The following example shows how it can be run to run que queries and generate the results in CSV format.
docker run -v `pwd`/shex:/shex -v `pwd`/target:/target wesogroup/subshex2sparql:0.0.2 --shex /shex/GeneWiki.shex --runQueries --outputResults /target/wikidataResults.csv --outputFormat CSV
docker run wesogroup/subshex2sparql:0.0.2 --help
Usage: subshex2sparql [--shex <file>] [--output <folder>] [--endpoint <IRI>] [--graph <IRI>] [--outputResults <FilePath>] [--outputFormat <string>] [--runQueries] [--storeQueries] [--addLabels]

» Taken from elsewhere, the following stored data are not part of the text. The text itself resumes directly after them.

HSE predicts that the (100) surface of RbKCaH4 (I4mm) (4.4 Å film) has a surface formation energy of 0.25 J/m^2.
BEEF-vdW gives the Ba$_{2}$PtSi (11$\bar{2}$0) surface (R3m) (4.3 Å slab) (remark: doubtful: it includes the strain energy of another functional's geometry) a surface formation energy of 0.51 J/m^2.
DFT-LDA predicts that the CrMo (111) surface (Fd$\bar{3}$m) (13.8 Å slab) (remark: doubtful: it includes the strain energy of another functional's geometry) has a surface formation energy of 3.38 J/m^2.
r²SCAN predicts that the (001) surface of YAl (Cmcm) (4.4 Å film) (remark: doubtful: it includes the strain energy of another functional's geometry) has a surface formation energy of 1.27 J/m^2.
HISS+SOC predicts that the BeSiTe$_{4}$Tl$_{2}$ (100) surface (I$\bar{4}$2m) (12.5 Å slab) (remark: doubtful: it includes the strain energy of another functional's geometry) has a surface formation energy of 0.16 J/m^2.
PBEsol+D3(BJ) predicts that the BaH$_{4}$Mg (110) surface (Cmcm) (3.9 Å slab) (remark: doubtful: it includes the strain energy of another functional's geometry) has a surface formation energy of 0.72 J/m^2.
Stillinger-Weber (force field) gives the Cd$_{2}$HgSe$_{2}$Te (100) surface (Imm2) (11.0 Å slab) a surface formation energy of 0.62 J/m^2.
r²SCAN gives the BaCoO$_{8}$Te$_{2}$ (100) surface (C2/m) (4.2 Å slab) a surface formation energy of 0.72 J/m^2.
HSE03 gives the HSSc (11$\bar{2}$0) surface (P$\bar{6}$m2) (5.2 Å slab) (remark: doubtful: it includes the strain energy of another functional's geometry) a surface formation energy of 1.31 J/m^2.
PET-OMAD-S (machine-learned potential) predicts that the CuSc$_{2}$Y (110) surface (Cmcm) (4.2 Å slab) has a surface formation energy of 1.26 J/m^2.
r²SCAN gives the AgAl$_{2}$PtTi$_{2}$ (11$\bar{2}$0) surface (P$\bar{6}$m2) (4.4 Å slab) a surface formation energy of 1.66 J/m^2.
HSE03 predicts that the OS$_{2}$Y$_{2}$ (001) surface (P2$_{1}$/c) (13.4 Å slab) (remark: doubtful: it includes the strain energy of another functional's geometry) has a surface formation energy of 0.79 J/m^2.
DFT-LDA predicts that the Hf$_{4}$RuZn$_{3}$ (110) surface (P4/mmm) (11.5 Å slab) (remark: doubtful: it includes the strain energy of another functional's geometry) has a surface formation energy of 2.35 J/m^2.
SG4 predicts that the B$_{4}$YZr (11$\bar{2}$0) surface (P6/mmm) (8.0 Å slab) (remark: doubtful: it includes the strain energy of another functional's geometry) has a surface formation energy of 3.16 J/m^2.
r²SCAN+SOC predicts that the SbTeY$_{2}$ (110) surface (P4/mmm) (18.3 Å slab) (remark: doubtful: it includes the strain energy of another functional's geometry) has a surface formation energy of 0.50 J/m^2.
PET-OMat-S (machine-learned potential) predicts that the Cu$_{3}$In (0001) surface (P6$_{3}$/mmc) (10.7 Å slab) has a surface formation energy of 1.05 J/m^2.
TM predicts that the Ca$_{2}$N$_{3}$P (001) surface (Cmce) (16.8 Å slab) (remark: doubtful: it includes the strain energy of another functional's geometry) has a surface formation energy of 1.35 J/m^2.
GGA-PBEsol gives the (100) surface of Ca2Ni2GaC (Immm) (4.0 Å film) a surface formation energy of 1.35 J/m^2.
r²SCAN predicts that the CuInPd$_{2}$ (11$\bar{2}$0) surface (P3m1) (8.7 Å slab) has a surface formation energy of 0.54 J/m^2.
N12 gives the Ir$_{5}$Sc$_{4}$Y (110) surface (P4/mmm) (9.1 Å slab) (remark: doubtful: it includes the strain energy of another functional's geometry) a surface formation energy of 2.03 J/m^2.
SOGGA gives the AlC$_{2}$SbZr$_{4}$ (11$\bar{2}$0) surface (P$\bar{6}$m2) (6.7 Å slab) (remark: doubtful: it includes the strain energy of another functional's geometry) a surface formation energy of 2.08 J/m^2.
r²SCAN+SOC predicts that the CuSiSr$_{2}$ (11$\bar{2}$0) surface (R3m) (10.4 Å slab) (remark: doubtful: it includes the strain energy of another functional's geometry) has a surface formation energy of 0.71 J/m^2.
r²SCAN predicts that the Ru$_{2}$WZn (110) surface (P4/mmm) (4.3 Å slab) has a surface formation energy of 2.43 J/m^2.
r²SCAN gives the In$_{2}$N$_{3}$Sc (010) surface (Immm) (9.3 Å slab) a surface formation energy of 1.02 J/m^2.
GGA-PBEsol predicts that the CuRh$_{5}$ (010) surface (C2/m) (7.5 Å slab) has a surface formation energy of 2.63 J/m^2.
r²SCAN predicts that the (10-11) surface of Ti2Se3 (R-3c) (10.3 Å film) has a surface formation energy of 0.80 J/m^2.
r²SCAN+SOC predicts that the As$_{2}$CuLu (100) surface (P4/nmm) (5.7 Å slab) (remark: doubtful: it includes the strain energy of another functional's geometry) has a surface formation energy of 1.34 J/m^2.
SOGGA gives the Cl$_{6}$Mn$_{2}$Pb (10$\bar{1}$1) surface (P$\bar{3}$1m) (12.4 Å slab) (remark: doubtful: it includes the strain energy of another functional's geometry) a surface formation energy of 0.19 J/m^2.
HSE predicts that the Cd$_{4}$HgS$_{3}$Se$_{2}$ (010) surface (Imm2) (10.5 Å slab) has a surface formation energy of 0.32 J/m^2.
HSEsol gives the ClCuI (010) surface (P$\bar{1}$) (11.7 Å slab) (remark: doubtful: it includes the strain energy of another functional's geometry) a surface formation energy of 0.44 J/m^2.
BEEF-vdW predicts that the AlGa$_{2}$LaPt (100) surface (Imm2) (4.3 Å slab) (remark: doubtful: it includes the strain energy of another functional's geometry) has a surface formation energy of 1.23 J/m^2.
HSE gives the (11-20) surface of HfZrB4 (P6/mmm) (4.7 Å film) (remark: doubtful: it includes the strain energy of another functional's geometry) a surface formation energy of 3.71 J/m^2.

Compound & Space group & Case & Method & Remark & Result & measured \\
\hline
As2Ga6P3Sb & No. 6 & - & LDA & doubtful: it includes the strain energy of another functional's geometry & ΔE_mix vs. Pm Ga2PAs and Pm Ga2PSb 11.54 meV atom⁻¹ & - \\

Convert a subset of ShEx to SPARQL queries
Options and flags:
--help
Display this help text.
--version, -v
Print the version number and exit.
--shex <file>
ShEx file
--output <folder>
Output folder
--endpoint <IRI>
Endpoint. Default = Wikidata
--graph <IRI>
graph name from endpoint. If not specified it takes default graph
--outputResults <FilePath>
FilePath to store results of queries
--outputFormat <string>
outputFormat. Possible values: JSON,CSV,PlantUML
--runQueries, -r
Run queries
--storeQueries, -s
Store queries
--addLabels, -r
Adds labels to properties obtained from Wikidata